Saturday, October 24, 2009

Excellence: (The "E" in TIRE)

"Excellent!" In unison now, with Bill and Ted. Once again. "Excellent!"

Any word used as an exclamation point by these two dubious scholars probably has no meaning beyond "I like it." Still, we can draw conclusions about the word, or, at least, define an assumption. Something is "excellent" when it rises above, or goes beyond, Bill and Ted's arbitrary expectations. They weren't expecting it and it was good, not bad. When something is bad a completely different word is used. "Bogus." Plus, the words "excellent" and "bogus" sound really cool when you exclaim them in unison, accompanied by wide-eyed wonder. "Party on, dudes."

Their expectations were never great. All they wanted was to have a good time and not flunk high school history.

Let's time hop in the telephone booth (Dr. Who?) over to the OED, the standard by which all other dictionaries are measured.

To "excel" means to be "superior or preeminent in the possession of some quality, or in the performance of some action, usually in a good sense; to surpass others." Whoa, dude. Brain-freeze.

Okay. Let's take this one simple step at a time. In a previous post I've all ready talked about "quality." The problem is figuring out what "superior quality" is. Unfortunately, I can't define "superior" according to my own standard. Unlike historical dictators, the official ruler isn't calculated by the length of my arm, or the attached thumb. There has to be a fixed standard, not compromised by personal expectations, against which I measure work, weight, length, capacity, anything. Oops. That wasn't very simple, was it?

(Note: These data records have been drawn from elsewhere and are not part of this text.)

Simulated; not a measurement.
{"formula": "TlInTe2", "space_group": "I4/mcm", "property": "relaxed structure and ground state", "method": {"name": "r²SCAN+D3", "program": "dft", "in_general": "The crystal is relaxed with density functional theory in a plane-wave PAW code, using r²SCAN+D3, with spin. That is r²SCAN, a meta-GGA functional, with the D3(BJ) correction for dispersion forces. DFT starts from a learned potential's guess (PET-MAD or PET-OMat) where that lies near the starting structure, and from the starting structure too where the guess goes far. A few collinear magnetic orders are tried wherever a moment survives, and the relaxation keeps the starting symmetry unless such an order lowers it. All this is at 0 K, for perfectly ordered crystals, without zero-point energy, spin–orbit coupling or a Hubbard U. D3 adds an attraction between pairs of atoms, whose strength goes by their elements and their numbers of neighbours. It is used with Becke–Johnson damping and without its three-body term. D4 has one, but its pair terms differ too, since they depend on charges and have other fitted numbers. In the binding between layers, chains or molecules, that difference outweighed the triples in about half of 38 crystals that we compared. For some elements the pairs' strength can change abruptly with the number of neighbours, which put steps of up to 75 meV per atom in the energies of their measured crystals as we scaled the cells. Such steps turned up with Cr, Mn, Fe, Co, Ni, Ge, Mo, Tc, Ru, Pd, In, Sn, W, Re, Tl and Pb, though seldom with some of them.", "caveats": ["Spin–orbit coupling, which is left out, may narrow or close this gap. In our tests on 202 insulators with thallium, pooled over methods from PBE and r²SCAN to hybrids and G₀W₀, it took 0.15 eV off the gap in the median, and up to 1.0."]}, "notes": ["The dispersion term of r²SCAN+D3 can change abruptly with an atom's number of neighbours. As we scaled measured crystals' cells, this put steps of up to 5 meV per atom in the energies of some with In, and of up to 6 meV per atom in the energies of some with Tl. We didn't check this crystal or its elements' references for such a step. One could make its cell and energy wrong."], "values": {"volume_Å3_per_atom": 33.16, "density_g_per_cm3": 7.19, "formation_energy_eV_per_atom": -0.483, "band_gap_eV": 0.79, "least_direct_gap_eV": 1.0, "magnetic_order": "none"}, "structure": {"cell": {"a": 8.561, "c": 7.239}, "sites": [["Tl", "4a", 0, 0, 0.25], ["In", "4b", 0, 0.5, 0.25], ["Te", "8h", 0.1791, 0.6791, 0]], "relaxed_in": "r²SCAN+D3", "starting_structure": "a measured one from the Crystallography Open Database", "before_relaxation": {"space_group": "I4/mcm", "cell": {"a": 8.478, "c": 7.185}, "sites": [["Tl", "4a", 0, 0, 0.25], ["In", "4b", 0, 0.5, 0.25], ["Te", "8h", 0.18, 0.68, 0]]}}, "measured": ["Measured at an unlisted temperature: a = 8.478 Å and c = 7.185 Å (Banys et al., Materials Letters 9, 269, 1990; COD 1537729). The relaxed volume is 2.7% larger. In the measured cell, the relaxed fractional coordinates put every atom within 0.02 Å of its measured place."], "notes_on_the_results": {"notes": ["Relaxed TlInTe₂: space group I4/mcm, 8 atoms in the primitive cell, 33.16 Å³ per atom, 7.19 g/cm³", "Neighbours: Tl has 2 Tl at 3.62 Å and 8 Te at 3.63 Å. In has 4 Te at 2.82 Å [InTe₄ tetrahedron, angles 100 to 114°]. Te has 2 In at 2.82 Å (80° apart) and 4 Tl at 3.63 Å. The shortest In–In distance is 3.62 Å.", "Formation energy: −0.483 eV per atom, from hcp Tl (space group P6_3/mmc), fcc In (space group Fm-3m, not its usual form) and trigonal Te (space group P3_121).", "Magnetism: no moments survive from a start with parallel spins.", "Band gap (r²SCAN+D3): 0.79 eV, indirect, from the zone-boundary point k = (1, 0, 0) to a point near k = (0.5, 0.5, 0.25). The least direct gap is 1.00 eV, at a point near k = (1, 0, 0.1). Spin–orbit coupling, which is left out, may narrow or close this gap. In our tests on 202 insulators with thallium, pooled over methods from PBE and r²SCAN to hybrids and G₀W₀, it took 0.15 eV off the gap in the median, and up to 1.0. Here k is in the reciprocal axes of the conventional cell."]}, "run_times": {"this_calculation": ["r²SCAN+D3 single point (8 atoms, 32 k-points, spin-polarised): 26 s on 4 vCPUs (Intel Xeon).", "r²SCAN+D3 relaxation, 2 runs (8 atoms): 56 s (144 k-points, 5 steps) and 71 s (32 k-points, 13 steps) on 4 vCPUs (Intel Xeon).", "r²SCAN+D3 single point with band energies, 3 runs (8 atoms, 32 k-points): from 7 s (bands at 36 k-points) to 9 s (bands at 11 k-points) on 4 vCPUs, summing to 24 s.", "s-dftd3, D3 dispersion energies at several volumes (8 atoms): 1 s on 4 vCPUs (AMD EPYC).", "Together these used 12 vCPU-minutes."]}}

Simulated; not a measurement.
{"formula": "AgS2O6F2", "space_group": "P2_1/c", "property": "surface energy and band edges", "of": {"face": "(1 0 0)", "terminations": ["O, with SO at 1.27 Å beneath it as cut", "O, with SOF at 1.33 Å beneath it as cut"]}, "method": {"name": "r²SCAN on a slab, with HSE06 for the band edges that are marked so", "program": "dft", "known_error": "Magnets with a gap are untested, and on ten faces of other crystals ionisation energies were on average 0.8 eV too low in r²SCAN and 0.4 eV off in HSE06, and up to 1.7 and 1.1 too low."}, "notes": ["The slab was started in the crystal's magnetic order, and no other was tried at the face.", "The band edges are the crystal's own, and leave out the face's states in the gap, which either side may hold.", "The moments are sizes, for each element's outermost atoms, however deep those lie. Each is within a sphere whose radius is about 0.4 of its atom's shortest bond, so a change in that bond at the face changes the value by that alone.", "The cut isn't flat, but goes round some atoms.", "The cut breaks 5.7 Ag–O (2.54 to 2.59 Å) bonds per nm², for the two new faces together.", "The slab's two sides differ, so its energy and stress are their means, and any pair of numbers is in the order of the terminations.", "The slab's atoms weren't shaken in DFT, so any distortion that orders the orbitals at the face may have been missed. In our tests with a U on six faces whose ions have a choice of orbitals, shaking lowered two surface energies, by 12 and 23%.", "The slab is bare and stoichiometric. A learned potential (PET-OMat) chose its cut and starting positions, from which r²SCAN relaxed it, with its middle held. A reconstruction may have been missed.", "The remaining notes are on the crystal's structure and ground state.", "r²SCAN can choose the wrong magnetic order, or give one to a crystal that really has none."], "caution": "Some of these results are doubtful; see the notes after them.", "structure": {"cell": {"a": 10.24, "b": 7.819, "c": 8.965, "beta": 113.46}, "sites": [["Ag", "2a", 0, 0, 0], ["Ag", "2d", 0.5, 0, 0.5], ["S", "4e", 0.1467, 0.2193, 0.3306], ["S", "4e", 0.344, 0.7344, 0.2034], ["O", "4e", 0.0255, 0.2045, 0.174], ["O", "4e", 0.1465, 0.1186, 0.9108], ["O", "4e", 0.2101, 0.6906, 0.6798], ["O", "4e", 0.282, 0.1744, 0.3311], ["O", "4e", 0.3515, 0.6641, 0.0567], ["O", "4e", 0.4709, 0.6641, 0.7957], ["F", "4e", 0.114, 0.0833, 0.4392], ["F", "4e", 0.3585, 0.5747, 0.3134]], "relaxed_in": "r²SCAN", "starting_structure": "a calculated one from the Materials Project", "slab": {"atoms": 132, "thickness_A": 28.2, "surface_cell": {"a": 7.82, "b": 8.97, "gamma": 90.0}}}, "values": {"mean_surface_energy_J_per_m2": 0.12, "ionisation_energy_eV": [8.56, 8.54], "electron_affinity_eV": [7.9, 7.87], "ionisation_energy_hse06_eV": [9.64, 9.64], "electron_affinity_hse06_eV": [7.65, 7.64], "filled_surface_states_above_valence_top_eV": 0.17, "mean_tensile_surface_stress_averaged_over_directions_N_per_m": 0.1, "outer_atoms_move_out_from_slab_middle_A": [{"O": -0.15}, {"O": -0.17}], "moment_within_spheres_of_topmost_atoms_μB": [{"Ag": 0.48}, {"Ag": 0.49}], "their_moment_within_spheres_in_the_crystal_μB": [{"Ag": 0.51}, {"Ag": 0.51}]}, "ground_state": {"method": "r²SCAN", "program": "dft", "energy_above_hull_meV_per_atom": 0, "magnetic_order": "ferromagnetic", "kind_of_order_is_decided_in_this_method": false}, "notes_on_the_results": {"notes": ["The face is weakly bound and r²SCAN lacks long-range dispersion forces, so its surface energy may be too low.", "The remaining notes are on the crystal's structure and ground state.", "The magnetic order is undecided, since the lowest states are too close to rank with confidence.", "Without a U, the gap in r²SCAN of a compound with moments on an open d shell can be several times too narrow."]}, "run_times": {"this_property": ["The learned potential PET-OMat, first guess at the structure, which DFT may not use (44 atoms): 12 s on 4 vCPUs (AMD EPYC).", "The learned potential PET-OMat, screening and relaxations of candidate slabs, 4 runs: from 4.5 min (at most 96 atoms, 1 face) to 14 min (at most 200 atoms, 4 faces) on 16 vCPUs, summing to 32 min.", "r²SCAN single point, 13 runs (spin-polarised): from 33 s (44 atoms, 60 k-points) to 4.4 min (132 atoms, 16 k-points, cell with vacuum) on 16 vCPUs (AMD EPYC), summing to 27 min.", "r²SCAN relaxation in a fixed cell, 6 runs (9 k-points, spin-polarised, cell with vacuum): from 2.5 min (88 atoms, 7 steps) to 5.5 min (132 atoms, 8 steps) on 16 vCPUs (AMD EPYC), summing to 24 min.", "r²SCAN single point with band energies, 5 runs (spin-polarised): from 18 s (44 atoms, 18 k-points, bands at 1 k-point) to 10 min (132 atoms, 12 k-points, bands at 17 k-points, cell with vacuum) on 16 vCPUs (AMD EPYC), summing to 25 min.", "HSE06 single point (44 atoms, 18 k-points, spin-polarised): 59 s on 32 vCPUs (AMD EPYC).", "HSE06 single point, 3 runs (88 atoms, spin-polarised, cell with vacuum): from 6.7 min (4 k-points) to 12 min (6 k-points) on 16 vCPUs (AMD EPYC), summing to 29 min.", "Together these used 37 vCPU-hours.", "These runs were for 3 cuts of its faces together."]}}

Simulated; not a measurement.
{"material": "amorphous Mo₅₄B₄₀P₆", "nominal_atomic_percent": {"B": 40.0, "Mo": 54.0, "P": 6.0}, "how_its_cells_were_made": "The learned potential PET-MAD-S 1.6 cooled 6 melts of about 100 atoms (starting temperature 3500 to 3900 K) at 95 to 110 K/ps, with its pressure corrected to DFT's, to 45% of their starting temperature, and then to 300 K in a few ps. VASP, in r²SCAN at one k-point, without spin, then relaxed each glass's atoms and volume at 0 K. So fast a quench leaves more disorder than a real glass has, and the composition may really crystallise or unmix.", "cell": "Number 4 of 6. One cell's values scatter about the glass's.", "atoms_in_the_cell": {"B": 40, "Mo": 54, "P": 6}, "structure": {"method": "A learned potential's quench, relaxed in r²SCAN by VASP.", "cubic_cell_side_angstrom": 10.549, "positions_angstrom": {"B": [[9.54, 2.76, 8.48], [5.82, 4.75, 10.08], [7.11, 9.93, 2.26], [6.56, 5.68, 2.7], [9.84, 0.36, 10.22], [0.46, 7.2, 2.65], [8.1, 7.37, 0.8], [7.69, 3.48, 2.5], [1.76, 9.23, 5.11], [6.34, 10.42, 7.63], [7.02, 9.53, 8.97], [0.46, 5.91, 4.02], [2.21, 0.97, 7.19], [3.29, 1.45, 8.66], [6.67, 4.84, 8.42], [5.74, 1.92, 0.54], [7.85, 5.72, 7.4], [7.31, 2.54, 1.13], [6.53, 4.38, 5.49], [1.72, 7.67, 1.58], [0.4, 3.74, 7.9], [3.93, 2.64, 5.16], [4.8, 7.53, 10.03], [3.59, 5.23, 6.59], [9.97, 4.76, 0.59], [8.87, 0.13, 6.08], [9.24, 4.09, 2.04], [8.31, 1.55, 5.15], [3.24, 0.35, 2.85], [2.73, 9.92, 6.39], [6.91, 4.39, 3.8], [6.6, 7.99, 5.22], [4.08, 9.16, 10.12], [6.41, 1.65, 7.77], [3.2, 4.95, 2.7], [4.35, 1.12, 4.22], [8.19, 8.15, 4.35], [0.07, 10.11, 8.93], [1.32, 6.38, 5.49], [7.15, 0.85, 6.36]], "Mo": [[2.2, 1.08, 4.97], [10.08, 5.11, 6.11], [5.06, 8.59, 8.15], [10.43, 6.87, 0.46], [6.24, 8.82, 0.5], [7.78, 8.82, 6.85], [2.13, 4.32, 4.91], [8.18, 1.29, 2.76], [0.93, 1.57, 9.06], [5.24, 0.53, 9.46], [4.54, 0.81, 6.6], [5.69, 6.28, 6.68], [9.55, 7.18, 7.55], [3.69, 8.78, 1.72], [2.55, 9.82, 8.62], [10.1, 0.43, 4.22], [4.23, 5.58, 8.76], [2.62, 3.22, 7.33], [7.07, 10.14, 4.48], [1.27, 4.37, 9.92], [0.03, 2.19, 6.4], [7.88, 6.08, 5.14], [7.0, 2.88, 9.49], [6.19, 2.36, 4.57], [7.74, 5.06, 0.65], [1.54, 5.74, 7.66], [1.39, 9.59, 2.95], [5.38, 0.63, 2.27], [9.58, 2.57, 0.33], [6.35, 7.89, 3.0], [3.0, 7.65, 6.59], [8.6, 0.76, 8.23], [5.55, 3.68, 1.92], [0.92, 9.46, 0.35], [4.08, 3.19, 10.14], [8.98, 6.24, 2.74], [9.22, 4.87, 8.95], [9.05, 3.45, 4.23], [3.93, 9.46, 4.39], [5.22, 3.48, 7.08], [7.01, 6.9, 9.26], [0.35, 9.96, 6.79], [2.49, 6.93, 3.65], [3.03, 0.58, 0.54], [0.9, 4.42, 2.29], [8.96, 8.82, 9.76], [2.6, 7.29, 10.02], [9.01, 8.95, 2.28], [3.26, 2.65, 2.82], [4.72, 4.94, 4.3], [10.38, 7.98, 4.83], [7.93, 3.37, 6.9], [7.61, 0.48, 0.28], [4.92, 6.15, 1.17]], "P": [[2.88, 5.18, 0.75], [10.24, 0.53, 1.7], [0.73, 2.56, 3.88], [0.82, 8.08, 8.67], [4.68, 7.27, 4.8], [1.69, 2.5, 0.79]]}}, "density": {"method": "The volume that VASP's r²SCAN gave after the learned potential's quench.", "known_error": "Against 31 measured amorphous metals it was 3% high on average, and its root-mean-square error in a change was 9%.", "g_per_cm3": 8.2}, "resistivity": {"method": "Calculated by the Kubo–Greenwood formula, in r²SCAN without spin, by our plane-wave PAW DFT code, at 500 eV on a shifted 3×3×3 mesh. The formula's delta function is broadened to a half-width of 0.1 eV at 1/e of its height. The conductivity is averaged over the axes. The structure is VASP's relaxed one, with no thermal motion, so the temperature enters only by the Fermi function. Spin–orbit coupling, localisation beyond the cell, and a real sample's impurities, voids and surfaces are left out.", "known_error": "It narrowly missed our bar on 93 measured amorphous metals with under 40% of Mn, Fe and Co. It was about 10% low on average, and the root-mean-square error of the logarithm was 26% (32% among films), against 53% for one constant. By a split made afterwards, the 71 that are based on transition metals give 21% against 28%, with 83% of clearly different pairs in the right order, where our bar is 85%. All ten that measure over 300 µΩ cm came out at 0.4 to 0.7 of that. Only one of the 93 held nitrogen, and none was a boride or phosphide of an early transition metal.", "at_300_k_microohm_cm": 148.0, "at_other_broadenings_microohm_cm": {"0.05 eV": 152.0, "0.2 eV": 145.0, "0.4 eV": 145.0}, "notes_on_the_results": {"cautions": ["Among the checked alloys that were calculated at 100 to 200 µΩ cm, one constant did as well as this method (22%), so a small difference from another such alloy may not be real."]}}, "density_of_states": {"method": "Our sums over the same levels, in r²SCAN without spin, by our plane-wave PAW DFT code, each broadened by exp(−x²/s²) with s = 0.15 eV, and counting both spins.", "known_error": "It wasn't checked against measurements. A measured Sommerfeld coefficient is larger than the bare one, by the electrons' coupling to vibrations and spins.", "at_the_fermi_level_per_ev_and_atom": 0.5}, "run_times": ["r²SCAN ground state and Kubo–Greenwood sums in our DFT code (100 atoms): 109 s on 16 vCPUs (AMD EPYC)."]}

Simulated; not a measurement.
{"formula": "CaIn2TiO6", "space_group": "R3", "property": "phonon spectrum", "method": {"name": "harmonic phonons by finite displacements in r²SCAN", "program": "The DFT code for the forces and phonopy 4.13 for the interpolation, with our own scripts for the force constants and sums", "known_error": "In our tests of r²SCAN on insulators without moments, the highest optical frequency at Γ, without any longitudinal shift, was typically 1.3% from the measured one (91 crystals) and the entropy at 298 K 1.2% (62), with nine in ten within about 6 and 4%, but one soft polar mode was 30% too low."}, "notes": ["The force constants are from frozen waves at 4 distinct wavevectors, on a superlattice that is at least 10 Å across.", "The LO–TO splitting is from Born charges and ε∞ found by perturbation theory with r²SCAN.", "The optical frequencies at Γ are without the shift of the longitudinal modes.", "The sums over the modes are given whether or not the crystal survives to each temperature, and leave out anharmonicity and thermal expansion.", "An instability between the calculated wavevectors could be missed, as could a weak one to a uniform strain.", "The Debye temperature is that of a Debye spectrum with the same mean frequency, and can lie far from the usual one, which rests on the sound waves.", "The dispersion's lines are in the reciprocal axes of the conventional cell, and run from Γ up to the wave that doubles the primitive cell. A point with * is interpolated, which is least sure for the lowest branches, and can make a real mode imaginary. At ζ = 0 the longitudinal modes have their shift for that direction.", "Wavevectors q are in the reciprocal axes of the conventional cell.", "The remaining notes are on the crystal's structure and ground state.", "In a wide-gap oxide of Ti, V, Nb, Ta, Mo or W, the gap in r²SCAN is typically 0 to 15% below the measured edge of absorption, by our tests."], "structure": {"cell": {"a": 5.449, "c": 14.524}, "sites": [["Ca", "3a", 0, 0, 0], ["In", "3a", 0, 0, 0.2178], ["In", "3a", 0, 0, 0.7209], ["Ti", "3a", 0, 0, 0.5118], ["O", "9b", 0.0282, 0.338, 0.1181], ["O", "9b", 0.0676, 0.6858, 0.2745]], "relaxed_in": "r²SCAN", "starting_structure": "a calculated one from the Alexandria database"}, "values": {"has_imaginary_modes": false, "highest_frequency_cm-1": 675, "optical_frequencies_at_gamma_cm-1": [128, 173, 173, 203, 226, 226, 230, 247, 247, 276, 276, 315, 315, 362, 365, 394, 394, 415, 415, 428, 448, 480, 480, 575, 575, 626, 644], "highest_longitudinal_frequency_at_gamma_cm-1": 675, "frequencies_at_zone_boundary_cm-1": {"q = (1/2, 0, 1/2)": [79, 98, 107, 114, 129, 139, 220, 221, 236, 239, 251, 266, 269, 295, 314, 334, 338, 363, 391, 398, 414, 439, 452, 466, 513, 552, 590, 605, 643, 665], "q = (0, 1/2, 1)": [90, 104, 110, 118, 128, 169, 186, 197, 199, 240, 251, 257, 292, 316, 319, 335, 339, 353, 387, 402, 432, 453, 469, 479, 510, 544, 569, 614, 624, 664], "q = (0, 0, 3/2)": [102, 102, 113, 113, 118, 129, 226, 230, 230, 235, 250, 250, 295, 295, 322, 322, 357, 373, 390, 390, 419, 419, 458, 501, 501, 560, 560, 608, 636, 673]}, "dispersion_cm-1": {"(ζ, 0, 0)": {"ζ = 0": [0, 0, 0, 128, 173, 175, 203, 226, 228, 230, 247, 262, 276, 279, 315, 339, 362, 365, 394, 399, 415, 428, 448, 470, 480, 574, 575, 626, 644, 676], "ζ = 3/4*": [78, 93, 110, 125, 130, 150, 199, 215, 231, 244, 248, 260, 288, 301, 316, 331, 345, 358, 390, 404, 427, 436, 456, 482, 508, 548, 579, 603, 638, 666], "ζ = 3/2": [90, 104, 110, 118, 128, 169, 186, 197, 199, 240, 251, 257, 292, 316, 319, 335, 339, 353, 387, 402, 432, 453, 469, 479, 510, 544, 569, 614, 624, 664]}, "(ζ, ζ, 0)": {"ζ = 0": [0, 0, 0, 128, 173, 175, 203, 226, 228, 230, 247, 262, 276, 279, 315, 339, 362, 365, 394, 399, 415, 428, 448, 470, 480, 574, 575, 626, 644, 676], "ζ = 1/3*": [91, 101, 106, 117, 125, 138, 187, 209, 232, 247, 254, 261, 287, 297, 323, 332, 337, 361, 387, 405, 429, 448, 453, 471, 500, 552, 584, 620, 622, 664], "ζ = 1/2": [90, 104, 110, 118, 128, 169, 186, 197, 199, 240, 251, 257, 292, 316, 319, 335, 339, 353, 387, 402, 432, 453, 469, 479, 510, 544, 569, 614, 624, 664]}, "(0, 0, ζ)": {"ζ = 0": [0, 0, 0, 128, 173, 173, 203, 226, 226, 247, 247, 276, 276, 296, 315, 315, 363, 384, 394, 394, 415, 415, 437, 480, 480, 575, 575, 611, 634, 672], "ζ = 3/4*": [56, 63, 100, 128, 144, 154, 195, 232, 233, 242, 248, 274, 281, 288, 310, 333, 366, 372, 384, 397, 409, 429, 449, 486, 489, 566, 572, 609, 636, 672], "ζ = 3/2": [102, 102, 113, 113, 118, 129, 226, 230, 230, 235, 250, 250, 295, 295, 322, 322, 357, 373, 390, 390, 419, 419, 458, 501, 501, 560, 560, 608, 636, 673]}}, "density_of_states": {"bin_width_cm-1": 40, "percent_of_modes": [0, 2, 10, 8, 3, 9, 10, 7, 11, 6, 6, 8, 4, 3, 4, 6, 4]}, "mean_frequency_cm-1": 338, "mean_frequency_by_element_cm-1": {"Ca": 241, "In": 167, "Ti": 301, "O": 417}, "debye_temperature_of_the_mean_frequency_K": 648, "widest_gap_cm-1": 18, "branch_groups": [{"branches": 6, "range_cm-1": [0, 175], "kinetic_energy_percent": {"In": 71, "O": 13}}, {"branches": 19, "range_cm-1": [183, 524], "kinetic_energy_percent": {"O": 66, "Ca": 13, "Ti": 12}}, {"branches": 4, "range_cm-1": [531, 644], "kinetic_energy_percent": {"O": 93}}, {"branches": 1, "range_cm-1": [662, 675], "kinetic_energy_percent": {"O": 92}}], "zero_point_energy_meV_per_atom": 62.9, "vibrational_free_energy_meV_per_atom": {"50 K": 63, "100 K": 61, "200 K": 53, "298 K": 36, "600 K": -51, "1000 K": -223}, "vibrational_entropy_J_per_K_mol_atoms": {"50 K": 1.1, "100 K": 4.5, "200 K": 12.5, "298 K": 19.6, "600 K": 34.8, "1000 K": 47.0}, "isochoric_heat_capacity_J_per_K_mol_atoms": {"50 K": 2.6, "100 K": 7.7, "200 K": 15.6, "298 K": 19.6, "600 K": 23.4, "1000 K": 24.3}, "isochoric_specific_heat_at_298_K_J_per_g_K": 0.474, "mean_on_site_force_constant_N_per_m": {"Ca": 159, "In": 256, "Ti": 308, "O": 184}, "rms_displacement_along_one_axis_at_298_K_Å": {"Ca": 0.079, "In": 0.069, "Ti": 0.068, "O": 0.08}, "rms_displacement_along_one_axis_at_0_K_Å": {"Ca": 0.046, "In": 0.034, "Ti": 0.039, "O": 0.055}, "rms_displacement_by_axis_at_298_K_Å": {"Ca": {"c": 0.085, "perpendicular to c": 0.076}, "In": {"c": 0.073, "perpendicular to c": 0.067}, "Ti": {"c": 0.07, "perpendicular to c": 0.067}, "O": {"c": 0.083, "perpendicular to c": 0.078}}}, "ground_state": {"method": "r²SCAN", "program": "dft", "energy_above_hull_meV_per_atom": 95, "magnetic_order": "none"}, "notes_on_the_results": {"notes": ["The zone's boundary is listed only where a wave doubles the cell. The softest mode there has 56% of its kinetic energy on In, 23% on O and 10% on Ca. O moves furthest."]}, "run_times": {"this_property": ["r²SCAN single point, 21 runs (10 atoms, 128 k-points): 8 to 32 s each on 4 vCPUs (Intel Xeon), summing to 5.1 min.", "r²SCAN single point, 72 runs (20 atoms, 64 k-points): 5 to 31 s each on 16 vCPUs, summing to 18 min.", "r²SCAN DFPT permittivity and Born charges with their ground state (10 atoms, 98 k-points, further k-points of its own for the field's response): 11 s on 16 vCPUs (Intel Xeon).", "phonopy, phonon spectrum and thermal properties from given force constants (10 atoms): 8 s on 4 vCPUs (AMD EPYC).", "phonopy, phonon density of states from given force constants (10 atoms): 6 s on 4 vCPUs (AMD EPYC).", "phonopy, phonon dispersion from given force constants (10 atoms): 2 s on 4 vCPUs (AMD EPYC).", "Together these used 5.3 vCPU-hours."]}}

"Superior quality" is a personal, subjective judgment unless a thoughtfully defined and rigidly applied standard followed by everyone is in place, then it's a personal, objective judgment. In order for me to judge something excellent I have to know, intellectually and intimately, the rules. I may not like those rules. I have to know what is normal, according to the rules. I my rant against those rules and what is considered normal. Complain, gripe, moan, groan, violate and throw away, wholly reject those rules. (Yes, I grew up in the 60's.) Certain things are fixed and cannot be changed without doing violence to everything related.

Not only must there be a recognized standard of normal, there must be training in attaining normal. Here's where the quality of work is tested. Does the work meet a subjective, arbitrary standard, or an objective, reasonable standard? Does the standard define normal? Have I been trained to recognize that standard and realize the consequences of violating or rejecting that standard? Am I held to the rules? Just because somebody says something is excellent doesn't mean it is. Especially, if there is no understanding or wholesale rejection of normal.

Add passion and experience, patience and innovation, and a whole bunch of other related qualities and you may get to excellence. Just don't expect excellence when normal hasn't been reached.

In my world, Bill and Ted's "excellent" is stuck at "banal" not even reaching "normal."